The author is definitely pro-German and seems to be 'recommending' that the US copy the German staff system. In the 1980s and early 1990s there was definitely talk of creating a general staff corps, which was always a non-starter. The US armed forces are not the German army and the German system would not work with our system at all.

And the problems with the German system is that Prussia was first and foremost an army with a state created to support it, not a state that created an army to defend it. The Prussian and later German army was too involved in politics and was one of the main reasons that the Weimar Republic failed.

Further, the German officer corps took the infamous 'Hitler oath' in 1935 and prostituted itself to the Nazis.

Dupuy tends to play this down, and makes excuses for the German army for the atrocities supported and committed during the Nazi era and War II.

There are some good points raised in the book, but overall it is a waste of paper and printer's ink.

Thomas Thomas Supporting Member of TMP29 Mar 2018 9:18 a.m. PST

Again Dupuy's work is about an analytic approach to ground combat effectiveness in WWI & WWII. The moral complicity of the German General staff in the aggressive behavior of the German State really has nothing to do with combat effectiveness.

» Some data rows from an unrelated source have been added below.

Computed values

Nb2GaN (No. 194) | DFT-r2SCAN | L* value 80 | color coordinate a* 0.00 | b* coordinate in CIELAB colour space 0.00 | C*ab 1
ScGe (Cmcm) | DFT-r2SCAN | L* value 71 | color coordinate a* -3 | b* coordinate in CIELAB colour space 0.00 | C*ab 3
TiRhIr6 (No. 225) | DFT-r2SCAN | L* value 88 | color coordinate a* -3 | b* coordinate in CIELAB colour space 4 | C*ab 5
Y3PtIn3Ge2 (P-62m) | DFT-r2SCAN | L* value 77 | color coordinate a* 0.00 | b* coordinate in CIELAB colour space -3 | C*ab 3
La6SbAs3Se2 (No. 12) | r²SCAN+rVV10 | L* value 62 | color coordinate a* -2 | b* coordinate in CIELAB colour space 0.00 | C*ab 2
ZrAuZnGa (No. 47) | DFT-r2SCAN | L* value 73 | color coordinate a* 2 | b* coordinate in CIELAB colour space -1 | C*ab 2
Mg3NiGa3Ge2 (No. 189) | DFT-r2SCAN | L* value 84 | color coordinate a* 0.00 | b* coordinate in CIELAB colour space 3 | C*ab 3
FeNi2Pt (No. 119) | DFT-r2SCAN | L* value 85 | color coordinate a* 0.00 | b* coordinate in CIELAB colour space 0.00 | C*ab 1
Mg4Au2Ga5 (No. 10) | DFT-r2SCAN | L* value 91 | color coordinate a* 1 | b* coordinate in CIELAB colour space 2 | C*ab 2
Y2As (No. 63) | r²SCAN+rVV10 | L* value 68 | color coordinate a* 3 | b* coordinate in CIELAB colour space 11 | C*ab 11
YMgAg (P-62m) | DFT-r2SCAN | L* value 85 | color coordinate a* 1 | b* coordinate in CIELAB colour space 7 | C*ab 7
Ti4GeC3 MAX phase | DFT-r2SCAN | L* value 77 | color coordinate a* 2 | b* coordinate in CIELAB colour space 5 | C*ab 5
Mg4Ni3Rh (No. 166) | DFT-r2SCAN | L* value 81 | color coordinate a* 3 | b* coordinate in CIELAB colour space 13 | C*ab 13
Mg8RuIn2 (Immm) | DFT-r2SCAN | L* value 84 | color coordinate a* -1 | b* coordinate in CIELAB colour space -3 | C*ab 3
BaSnAs (P4/nmm) | r²SCAN+rVV10 | L* value 65 | color coordinate a* 9 | b* coordinate in CIELAB colour space 9 | C*ab 13
Cs2RbAg2Br7 (No. 139) | r²SCAN+rVV10 | L* value 29 | color coordinate a* 21 | b* coordinate in CIELAB colour space 23 | C*ab 31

Simulation summary

Ti-doped zinc-blende ZnO (2.08% of cation sites) with 2.08% compensating cation vacancies, stress-free, one quasi-random Zn46TiO48 cell
functional: r2SCAN+rVV10
Bader charge of Zn (average): 1.28 e
Bader charge of Ti (average): 2.21 e
Bader charge of O (average): -1.27 e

- c-elemental silicon, Cl-Sb pair (Clᵢ–Sb_Si), charge 0, C1 symmetry, atom: the defect's Cl, with 1 Si and 1 Sb as neighbours: DFT-r2SCAN (remark: may depend on the cell's size and k-points) Si-Cl-Sb angle 146 °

Crystal, Space group, Method, Formation energy [eV atom⁻¹]
trigonal AgCoAlF6, #150, PBE+U, -2.71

Formula & Symmetry & System & lab value & Method & Remark & Specific surface energy [J m-2] \\
\hline
iron monoxide(101) surface & C2/c, #15 & - & - & r2SCAN & - & 0.45 \\
Fe$_{2}$YGe$_{2}$(103) surface & I4/mmm, #139 & - & - & r2SCAN & - & 1.24 \\
ordered MgSe$_{0.2}$S$_{0.8}$(114) surface & I4/mmm, #139 & - & - & r2SCAN & - & 0.61 \\
Ni$_{4}$Ti$_{4}$Si$_{7}$(411) surface & I4/mmm, #139 & spin-paired calculation & - & r2SCAN & - & 2.12 \\
Al$_{3}$Ru$_{2}$Mn(001) surface & P4/mmm, #123 & - & - & r2SCAN & - & 1.62 \\
CdSbP & C2 & (001) surface & - & r²SCAN+rVV10 & - & 0.64 \\
Os$_{4}$TaTi$_{5}$(110) surface & P4/mmm, #123 & - & - & r2SCAN & - & 2.88 \\
Sn$_{6}$V$_{6}$Y(20$\bar{2}$1) surface & P6/mmm, #191 & - & - & r²SCAN+rVV10 & - & 1.87 \\
aluminum(III) oxide(12$\bar{3}$2) surface & R$\bar{3}$, #148 & - & Al2O3 (phase not stated): mean surface energy = 0.905 J/m² (face) & r2SCAN & - & 1.70 \\
NbHf$_{4}$ScSi$_{4}$(210) surface & P4/m, #83 & - & - & r2SCAN & - & 2.12 \\
AuScGe(10$\bar{1}$2) surface & P6$_{3}$mc, #186 & - & - & LDA & - & 1.45 \\
La3Co2Ga3 & C2/m & (001) surface, no spin & - & PBEsol & - & 1.02 \\
Fe13Ga3 & Pm-3m & (100) surface & - & r2SCAN & - & 2.01 \\
FeTaAs(110) surface & Pnma, #62 & - & - & r2SCAN & - & 1.51 \\
Ca$_{5}$Sb$_{3}$(0001) surface & P6$_{3}$/mcm, #193 & - & - & r²SCAN+rVV10 & - & 0.64 \\
lithium iodate(011) surface & Pna2$_{1}$, #33 & - & - & r2SCAN & - & 0.34 \\
BiLi$_{2}$Na(110) surface & Fm$\bar{3}$m, #225 & - & - & r2SCAN & - & 0.48 \\
ordered Ga$_{0.75}$Al$_{0.25}$Sb(100) surface & P$\bar{4}$3m, #215 & - & - & r²SCAN+rVV10 & - & 0.86 \\
FeCoSi & Pnma & (101) surface & - & r2SCAN & - & 1.84 \\
potassium trithioantimonate(III) & P2$_{1}$3, #198 & (110) slab & - & r²SCAN+rVV10 & - & 0.34 \\
mullite-type Al$_{5}$O$_{9}$B(001) surface & - & - & - & r2SCAN & may be polar & 1.35 \\
Sc4AuAl3 & P4/mmm & (110) surface & - & r2SCAN & - & 1.29 \\
Li$_{2}$Cs$_{2}$SiO$_{4}$(010) surface & P$\bar{1}$, #2 & - & - & r2SCAN & - & 0.35 \\
Sr2AlO3F & P4/nmm & (001) surface & - & r2SCAN & - & 0.46 \\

That German officers took an odious oath and were complicit in atrocities is well documented but has nothing to do with combat efficientcy on the grand tactical level. That Dupuy did not spend enough time chastising German officers for this moral failing, however lamentable, does not effect the quality of his quantitative research. Quite useful for wargame designers (like me).

Thomas J. Thomas
Fame And Glory Games

Brechtel19829 Mar 2018 10:09 a.m. PST

I disagree. If you read the book, the first part of it, the text, is history. Only in the latter part of the book do the statistics show up.

If the subject was merely ground combat effectiveness in Wars I and II, then the periods before War I and between the two world wars and the rise of Hitler would not have been covered.